Final answer:
The penetration distance of a bullet into a plank can be calculated using the proportion of kinetic energies based on the bullet's velocity. If a bullet penetrates a plank 5 cm at 100 m/s and the velocity increases to 300 m/s, the new distance penetrated would be 45 cm, based on kinetic energy being proportional to the square of the velocity.
Step-by-step explanation:
To solve this problem, we can make use of the kinetic energy and work principle in physics. When a bullet penetrates a plank, the work done to stop the bullet is equal to its initial kinetic energy. This work can be expressed as the force exerted by the plank on the bullet times the distance the bullet travels into the plank. Assuming the force exerted by the plank is constant, we can set up a proportion based on the kinetic energy of the bullet and the distance it travels.

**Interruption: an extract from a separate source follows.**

"properties": {}}, "notes": ["on this polar face the barrier is rough, as the potential's slope in the semiconductor's middle is followed in a straight line to the face", "every interface is clean and at 0 K; the search lets the outer 3 to 4 Å of each crystal mix, which for a reactive metal can take up most or all of the contact, as that may be only 11 Å thick", "the search is short and can miss the lowest arrangement, and the barriers have no image lowering or band bending", "the k-mesh is shifted to leave out the zone's centre, so states at a band's very edge aren't sampled; a negative barrier means that the Fermi level lies in the band, and its size is rough", "VASP supplied the band edges' small steps from the k-mesh to the true extrema, and the spin–orbit shift", "the search could add or remove outer atoms, so the element that meets the contact needn't be the one that usually ends this face"], "electron_barrier_eV": 0.77, "hole_barrier_eV": 2.14, "hse06_band_gap_eV": 2.91, "interface_energy_J_per_m2": 1.47, "interface_energy_with_no_reservoir_J_per_m2": 1.51, "values_are": "means over the cells", "cells_without_a_result": 0, "barrier_standard_error_eV": 0.41, "barrier_standard_error_is": "from these cells' scatter", "chemical_potentials_against_the_elements_eV": {"Si": -0.36, "C": -0.36, "In": -0.29, "P": -0.1}, "cells": [{"contact_face": "(11-23)", "contact_strains_percent": [3.7, -3.0], "area_angstrom2": 65.6, "formula": "C72In10P32Si73", "electron_barrier_eV": 0.36, "hole_barrier_eV": 2.55, "interface_energy_J_per_m2": 1.45, "rough_electron_barrier_at_the_opposite_face_eV": 0.4, "k_mesh": [6, 2, 1], "largest_force_eV_per_angstrom": 0.05, "relaxation_settled": true, "thickest_mixed_layer_angstrom": 0.1, "contact_atoms": 42, "contact_atoms_over_3.6_angstrom_from_the_semiconductors": 26, "structure_from_the_learned_potential": {"lattice_angstrom": [[4.615, 2.664, 0.0], [-6.153, 10.658, 0.0], [3.438, -2.295, 36.472]], "species": ["P", "P", "P", "In", "In", "In", "P", "P", "P", "P", "P", "P", "P", "Si", "Si", "Si", "Si", "Si", "Si", "Si", "Si", "C", "C", "C", "C", "C", "C", "C", "C", "Si", "Si", "Si", "Si", "Si", "Si", "Si", "Si", "C", "C", "C", "C", "C", "C", "C", "C", "Si", "Si", "Si", "Si", "Si", "Si", "Si", "Si", "C", "C", "C", "C", "C", "C", "C", "C", "Si", "Si", "Si", "Si", "Si", "Si", "Si", "Si", "C", "C", "C", "C", "C", "C", "C", "C", "Si", "Si", "Si", "Si", "Si", "Si", "Si", "Si", "C", "C", "C", "C", "C", "C", "C", "C", "Si", "Si", "Si", "Si", "Si", "Si", "Si", "Si", "C", "C", "C", "C", "C", "C", "C", "C", "Si", "Si", "Si", "Si", "Si", "Si", "Si", "Si", "C", "C", "C", "C", "C", "C", "C", "C", "Si", "Si", "Si", "Si", "Si", "Si", "Si", "Si", "C", "C", "C", "C", "C", "C", "C", "C", "Si", "Si", "Si", "Si", "Si", "Si", "Si", "Si", "C", "C", "C", "C", "C", "C", "C", "C", "P", "P", "P", "P", "P", "Si", "P", "In", "In", "P", "In", "P", "P", "P", "P", "P", "In", "P", "P", "In", "P", "P", "P", "P", "In", "P", "P", "In", "P", "P"], "cartesian_positions_angstrom": [[0.163, 6.231, -15.736], [3.34, 1.055, -15.668], [1.952, 7.474, -15.736], [1.057, -0.204, -15.462], [0.312, 3.83, -14.491], [-3.836, 7.061, -13.083], [-5.441, 10.265, -12.641], [-1.852, 9.921, -12.629], [0.351, 7.091, -12.658], [-2.038, 4.144, -12.647], [2.296, 4.622, -12.599], [-2.785, 11.959, -12.587], [-0.034, 1.716, -12.538], [-3.11, 7.134, -10.468], [-1.562, 9.775, -10.402], [0.038, 7.104, -10.423], [-1.568, 4.434, -10.4], [1.613, 4.452, -10.367], [-4.681, 9.806, -10.362], [-3.047, 12.385, -10.338], [0.018, 1.788, -10.309], [-1.547, 6.231, -9.856], [0.021, 3.588, -9.819], [-3.119, 8.904, -9.806], [-0.012, 8.883, -9.798], [3.105, 3.52, -9.739], [1.544, 0.903, -9.729], [1.548, 6.204, 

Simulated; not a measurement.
{"formula": "ScTiCu4ZnAl", "space_group": "P4/mmm", "property": "optical response and colour of a metal", "method": {"name": "r²SCAN", "program": "dft", "known_error": "In our tests on 21 metals, its reflectance near 633 nm missed the measured one by 4 percentage points in the median, but by 19 to 28 in copper, TiN and AuAl₂, and in an earlier test by 38 in VN."}, "notes": ["The spectrum is that of independent particles, without local fields or spin–orbit coupling. The free electrons' damping isn't calculated, but taken as 0.1 eV. The transitions between bands are smeared by 0.1 eV, and their lifetimes, which would smooth peaks and dips, are left out.", "A reflectance is a flat surface's at normal incidence, and the colour is that of its mirror reflection in daylight. They and ε are means over polarisations. The film is free-standing and has that mean ε, and the sunlight is AM1.5G. The sphere is far smaller than the wavelength, and a value for a range is a mean over photon energy.", "r²SCAN puts the filled d bands of Cu too high, so any transitions from them begin too low, in a true metal by some tenths of an eV.", "The lowest plasmon is taken as the first energy at which ε₁ rises through zero with an ε₂ under 2, or under 5 if that zero is sharp. The strongest peak of energy loss can lie far higher. Over 8 eV ε₁ often grazes zero, so the plasmon can be many eV wide, and another zero could have counted. Its energy hasn't been tested against measurement."], "structure": {"cell": {"a": 4.251, "c": 6.124}, "sites": [["Sc", "1a", 0, 0, 0], ["Ti", "1d", 0.5, 0.5, 0.5], ["Cu", "4i", 0, 0.5, 0.2652], ["Zn", "1c", 0.5, 0.5, 0], ["Al", "1b", 0, 0, 0.5]], "relaxed_in": "r²SCAN", "starting_structure": "a calculated one from the Open Quantum Materials Database"}, "values": {"unscreened_plasma_energy_of_free_electrons_eV": 4.16, "polarisation_of_plasmon_and_onset": "none, as they are those of the mean ε", "lowest_plasmon_eV": 14.75, "interband_onset_eV": null, "reflectance_percent": {"450 nm": 38, "550 nm": 40, "633 nm": 48, "650 nm": 50}, "permittivity_at_633_nm": {"ε1": -1.6, "ε2": 12}, "interband_ε2": {"0.5 eV": 41, "0.75 eV": 32, "1 eV": 36, "1.25 eV": 32, "1.5 eV": 19, "2 eV": 11, "3 eV": 11, "5 eV": 14}, "plasmonic_quality_−ε1/ε2_at_633_nm": 0.14, "colour_CIELAB": {"L*": 71, "a*": 4, "b*": 3, "C*": 6}, "sunlight_absorbed_by_an_opaque_piece_percent": 46, "daylight_through_a_10_nm_film_percent": 39, "width_of_hyperbolic_range_eV": 0.0, "absorption_of_a_small_sphere_in_water_um2_per_um3": {"400 to 700 nm": 18, "700 to 1350 nm": 6.2}, "mean_interband_ε2_from_800_to_2500_nm": 33}, "ground_state": {"method": "r²SCAN", "program": "dft", "energy_above_hull_meV_per_atom": 2, "magnetic_order": "none"}, "notes_on_the_results": {"notes": ["The free electrons' plasma energy is 4.16 eV (4.1 across c and 4.3 along c). The mean ε₁ first rises through zero at 0.85 eV, but with an ε₂ of 36 that is too damped to count as a plasmon. The lowest zero that is sharp, or has little loss, is the plasmon at 14.75 eV.", "Up to 8 eV, the mean ε₂ of the transitions between bands has local peaks of 45 at 0.6 eV and 14 at 5.0 eV. It is already over 1 at 0.3 eV, the lowest energy that is looked at, so no onset is given. A clear window, in which it stays under 1 just above the plasmon, is looked for only where the plasmon lies under 5 eV.", "At 633 nm, depending on the polarisation, it reflects 49% across c and 45% along c, a contrast of 4 points.", "The absorption of a small sphere of it in water has no strong, clear peak between 0.5 and 5 eV, but rises to 37 μm² per μm³ by 5 eV. The sphere's plasmon needs ε₁ near −3.5 and a small ε₂.", "From 4.29 eV to 4.89 eV, ε₁ is negative for one polarisation and positive for another, and that is the widest of several such stretches. But to count as hyperbolic it has to be larger in size than ε₂ in both, and no such range is 0.05 eV wide. Within that stretch it comes nearest at 4.68 eV, where ε is 1.5 + 14i across c and −1.3 + 12i along c."]}, "run_times": {"this_property": ["r²SCAN single point with independent-particle optics (8 atoms, 490 k-points, 45 empty bands, k·p interpolation between the k-points): 20 min on 4 vCPUs (AMD EPYC)."]}}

When the bullet strikes at 100 m/s and penetrates 5 cm (0.05 m), we can assume it has certain kinetic energy (KE1). If the bullet strikes at 300 m/s, its kinetic energy (KE2) will be significantly higher. Specifically, kinetic energy is proportional to the square of the velocity, thus KE2 will be nine times KE1 because (300 m/s)^2 is nine times larger than (100 m/s)^2.
Now, if we assume the resistance force the plank exerts is constant, the distance penetrated (d2) when the bullet strikes at 300 m/s can be predicted by the ratio of the kinetic energies, since KE is also equal to the work done (Work = Force × Distance), and if Force remains constant, then the Distance is directly proportional to the KE:
KE1 is associated with d1 = 0.05 m.
KE2 is 9 × KE1 because (300 / 100)^2 = 9.
Therefore, d2 should be 9 × d1 = 9 × 0.05 m = 0.45 m or 45 cm.
Hence, if the bullet's initial velocity is increased to 300 m/s, it would penetrate the plank a distance of 45 cm, assuming a constant resistance force by the plank.